Alix Kroeger, "Bosnia's war of memory"
(August 2002)

Dejan Djokic, "The assassination of Zoran Djindjic" (March 2003)

Ivan Krastev, "The European Union and the Balkans: enlargement or empire?" (June 2005)

Dusan Velickovic, "Belgrade: war crimes in daily life" (June 2005)

Ed Vulliamy, "Srebrenica: ten years on" (July 2005)

James Walston, "Kosovo: the end of the beginning"
(October 2005)

Andrew Wachtel, "The western Balkan outlook: beyond 2007" (November 2005)

A transitional figure

In seeking to reconcile these irreconcilables, Milosevic fell between two stools, for the young people of Serbia were unwilling to fight and die for such confused goals, in a "Yugoslav" army that was neither genuinely Yugoslav, nor pursuing real, openly Serb-national goals. Wracked with desertion, the military forces of Serbia and the Yugoslav People's Army were rescued from defeat in Croatia only by western diplomacy – not for the last time, the "anti-imperialist" side was saved by the "imperialists".

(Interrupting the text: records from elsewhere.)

Simulation summary

crystal; symmetry; system; method; remark; result; expt.
fcc Ni; -; -; AM05; -; volume 10.4 Å³/atom; volume = 10.94 Å³/atom (293 K, diffraction)
NbHfCN; P3m1; -; DFT-PBE; -; "theoretical density 10.69 g/cc; mean nearest-neighbor separation 2.241 Å; a 3.130 Å; lattice parameter c 5.444 Å; average distance from the Nb site to its 6 nearest neighbors 2.240 Å"; -
TaP; P-6m2; -; DFT-PBE; -; volume 16.0 Å³/atom; -
InSbSeTe₂; Cm; -; PET-MAD-S 1.6+D3(BJ) (machine-learned potential); -; "G_H 10.44 GPa; VRH Young's modulus 27.82 GPa"; -
tausonite (TiSrO₃); -; (001)-plane biaxial strain: +1.5%; r²SCAN+D3(BJ); -; "lowest zone-center optical phonon frequency (negative if imaginary) -165.8 cm⁻¹; direction-averaged optical dielectric constant 5.656"; unstrained TiSrO3 (perovskite, Pm-3m): electronic permittivity = 5.2
WMoO6; Amm2; -; DFT-PBEsol; -; volume 14.0 Å³/atom; -
ordered Ge₀.₈₁₂₅Si₀.₁₈₇₅; Cm; under uniaxial strain of -1% in the [010] direction; Tersoff (force field); -; volume 22.0 Å³/atom; -
FeI2; P-3m1; -1% uniaxial strain along [11-20]; rev-vdW-DF2; -; net magnetic moment μ 0.00 Bohr magnetons per atom; -
Eu3Pd20As6; Fm-3m; -; PBE+U; -; ΔE_f -0.52 eV per atom; -
CoMnB₂; P2₁/m; -; MACE-MPA-0 (machine-learned potential); not the ground state; ΔE_f -0.43 eV per atom; -
Ga₂Mg₄O₇; P6₃/mmc; at a pressure of 8 GPa; DFT-PBEsol; -; volume 10.7 Å³/atom; -
Zn₂BeS₂Se; Imm2; -; GLLB-SC; -; computed E_g 4.26 eV; -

Calculations on Nb4CoNi5Al2 (No. 38) with DFT (PBEsol) yield a ΔE_f of -0.4 eV atom⁻¹. Calculations on SrCaPd2CuGe3 (No. 1) with r2SCAN+D3(BJ) (remark: doubtful: it includes the strain energy of another functional's geometry) yield a ΔE_f of -0.6 eV atom⁻¹. Calculations on YbRu2Si2 (No. 139) with r2SCAN meta-GGA yield a ΔE_f of -0.9 eV atom⁻¹. Calculations on MnIr2Al4 (No. 166) with rev-vdW-DF2 (remark: doubtful: it includes the strain energy of another functional's geometry) yield a ΔE_f of -0.7 eV atom⁻¹.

In Bosnia, Milosevic's Bosnian-Serb satellites pursued an equally contradictory goal – seeking to conquer Bosnia and secede from it at the same time. The Serb genocide of Bosnian Muslims and Croats provoked a powerful Bosnian resistance, while the dirty character of the war waged by the Serbs, and the confusion over their goals and their borders, again ensured a Serb defeat.

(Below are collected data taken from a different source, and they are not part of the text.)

At the r2SCAN level, CuLiS8Ti4 (F-43m) (remark: doubtful: it includes the strain energy of another functional's geometry) shows a formation energy of -1.49 eV per atom.
At the LDA level, Os2FeSn (Fm-3m) (remark: doubtful: it includes the strain energy of another functional's geometry) shows a formation energy of 0.47 eV per atom.
According to SevenNet-l3i5 (machine-learned potential), SnSi5 (P3m1) has a V/N of 22.7 Å^3/atom.
According to PBE, KMnP (P4/nmm) (remark: not the ground state) has a V/N of 25.6 Å^3/atom. In the lab, it shows a volume of 23.36 Å³/atom (diffraction).
At the SevenNet-0 (machine-learned potential) level, TiSnGe2O8 (Cmmm) shows a G_VRH of 102.5 GPa, a polycrystalline Young's modulus (Hill) of 260.5 GPa, a Voigt-Reuss-Hill Poisson ratio ν_VRH of 0.272, a longitudinal sound velocity vl (polycrystalline) of 7.568 km/s, a speed of sound (shear waves, polycrystal) of 4.238 km/s and a θD from elastic constants of 637.9 K.
According to PET-OMAD-S (machine-learned potential), ZrSn5N8 (F-43m) (remark: without LO-TO splitting) has a highest-frequency Γ mode without LO–TO splitting of 775 1/cm.
According to SevenNet-0 (machine-learned potential), TlAuBi2 (P4/mmm) (remark: doubtful: it relaxed to a cell whose proportions differ from the given one's by over 8%) has an elastic stiffness c11 of 57.22 GPa, an elastic stiffness c12 of 53.46 GPa, an elastic stiffness c13 of 36.10 GPa, an elastic stiffness c33 of 37.54 GPa and an elastic stiffness c44 of -2.52 GPa.
At the PBE+D3 level, MgCdZn2Te4 (Pm) (-2.25% biaxial strain in the (001) plane, other dimensions held) shows a calculated electronic band gap of 1.40 eV.
According to SevenNet-l3i5 (machine-learned potential), GeO4Ti (Cmmm) has a V/N of 10.2 Å^3/atom.
According to GW (G0W0 from PBE), AlInO3 (R3m) (under biaxial strain of -3% in the (11-20) plane) has a calculated electronic band gap of 4.05 eV.
According to r2SCAN, half-Heusler PtSnTi (+3% (001) biaxial strain, out-of-plane dimension fixed) has a calculated electronic band gap of 0.85 eV.
At the PBEsol level, spinel CdCr2Se4 (Fd-3m) shows a ρ_calc of 5.812 g/cm³, an average nearest-neighbor distance of 2.527 angstrom, a unit-cell parameter a of 10.68 angstrom and an average distance from the Se site to its 4 nearest neighbors of 2.536 angstrom. As measured, it has a density of 5.68 g/cm³ (spinel) and a = 10.755 Å (spinel).
At the HSE06@PBE level, HgS2Se2Zn3 (Cm) (uniaxial strain ε = -0.75% along [100]) shows a calculated minimum direct band gap of 1.427 eV.
According to r2SCAN, cubic O2Zr (under 6 GPa) (remark: without LO-TO splitting) has a highest-frequency Γ mode without LO–TO splitting of 593 1/cm. Experimentally, O2Zr (monoclinic, P21/c) at ambient pressure has a highest zone-centre phonon of 757 cm⁻¹ (highest Raman-active mode, Raman spectroscopy).
According to PBEsol, As4CaMgZn4 (P2/m) (under biaxial strain of -1.2% in the (001) plane) (remark: without LO-TO splitting) has a highest-frequency Γ mode without LO–TO splitting of 237 1/cm.
At the PBE+D3 level, cubic Ag2O (Pn-3m) shows a V/N of 18.7 Å^3/atom. When it is measured, the volume is 17.50 Å³/atom (diffraction).
According to PET-MAD-S 1.6 (machine-learned potential), InGaY2N4 (I-4) (at 10 GPa) has a V/N of 14.7 Å^3/atom.
According to PET-OMAD-S (machine-learned potential), BaO6PbSnTi (F-43m) (uniaxially strained by +2.4% along [001], zero transverse strain) has an energy relative to the unstrained structure of 6.021 meV per atom and a stress along the uniaxial loading direction (positive for tension) of 5.932 GPa.
At the vdW-DF-C09 level, KLaS4Si (P2_1/m) (under biaxial strain of +1.2% in the (001) plane) (remark: doubtful) shows a harmonic mean of the directional hole effective masses of 0.625 m0.
At the GW (G0W0 from PBE) level, wurtzite GaAs (P63mc) shows a calculated minimum direct band gap of 1.179 eV. As measured, GaAs (zincblende, F-43m) has a band gap of 1.43 eV.
At the PBEsol level, Bi2FeO6Ru (C2/m) shows an average distance from the Ru site to its 6 nearest neighbors of 1.966 angstrom.
At the r2SCAN level, η-AuSn4 (Ccce) (under biaxial strain of +0.5% in the (001) plane) shows a maximum first-shell bond length around tin of 3.077 angstrom and a lattice strain Δd/d0 of the (001) planes of -0.428 %.
According to r2SCAN, TiTaCo3Al3 (R-3m) has a N(E) within ~0.2 eV of EF of 0.485 states/eV per atom.
According to MEAM (force field), CoCu (P-6m2) (under biaxial strain of -1.6% in the (10-10) plane) has an energy relative to the unstrained structure of 5.595 meV per atom and an avg. in-plane stress (+ = tension) of -4.936 GPa.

Despite the readiness of John Major's British Conservative government, Francois Mitterrand's French Socialist regime and Bill Clinton's vacillating Democratic administration to collude in Milosevic's aggression and genocide, the worldwide revulsion caused by the latter eventually mobilised a powerful global counter-current uniting principled opinion from across the political spectrum.

The Srebrenica massacre of July 1995 marked the turning-point in western policy, which gradually shifted. Nato had already undertaken limited air strikes against Bosnian Serb forces, and these were increased; Clinton then rescued the Bosnian Serbs from defeat at the hands of the Bosnians and Croatians, forcing the latter to abandon their victorious advance, and followed this up with the ambiguous Dayton accords of November 1995, which recognised the Bosnian-Serb statelet created by genocide, but nevertheless buried forever the possibility of a "Great Serbia".

Milosevic was Clinton's ally at Dayton, even pledging Serb cooperation with the ICTY. But the tide had turned, and when Milosevic attempted a third round of ethnic-cleansing, in Kosovo in 1998-99, the western alliance partially redeemed its earlier disgrace, and this time took resolute action to stop him.

The movement in opposition to the Kosovo war in the west marked the scraping of the bottom of the "anti-imperialist" barrel, with its selective opposition to war (it did not oppose Milosevic's), selective support for national sovereignty (it did not uphold Bosnia's or Kosovo's) and selective respect for UN resolutions (it did not support those directed against Milosevic). This was a precursor to the equally unprincipled stance of part of the "anti-war" movement over Iraq – involving support for Arab dictators, Iraqi Sunni sectarian murderers and Islamic fundamentalist fascists.

Milosevic – the phoney socialist, phoney anti-imperialist and phoney champion of national sovereignty – remains an appropriate hero to all those for whom opposition to "Bush and Blair" is so absolute as to override all principles – such as democracy, anti-fascism, human rights, gender equality and national self-determination – that might once have been unquestionable for all politically honourable people. Milosevic personifies the link between the communist dictatorships of the 20th century and the anti-American left of the 21st.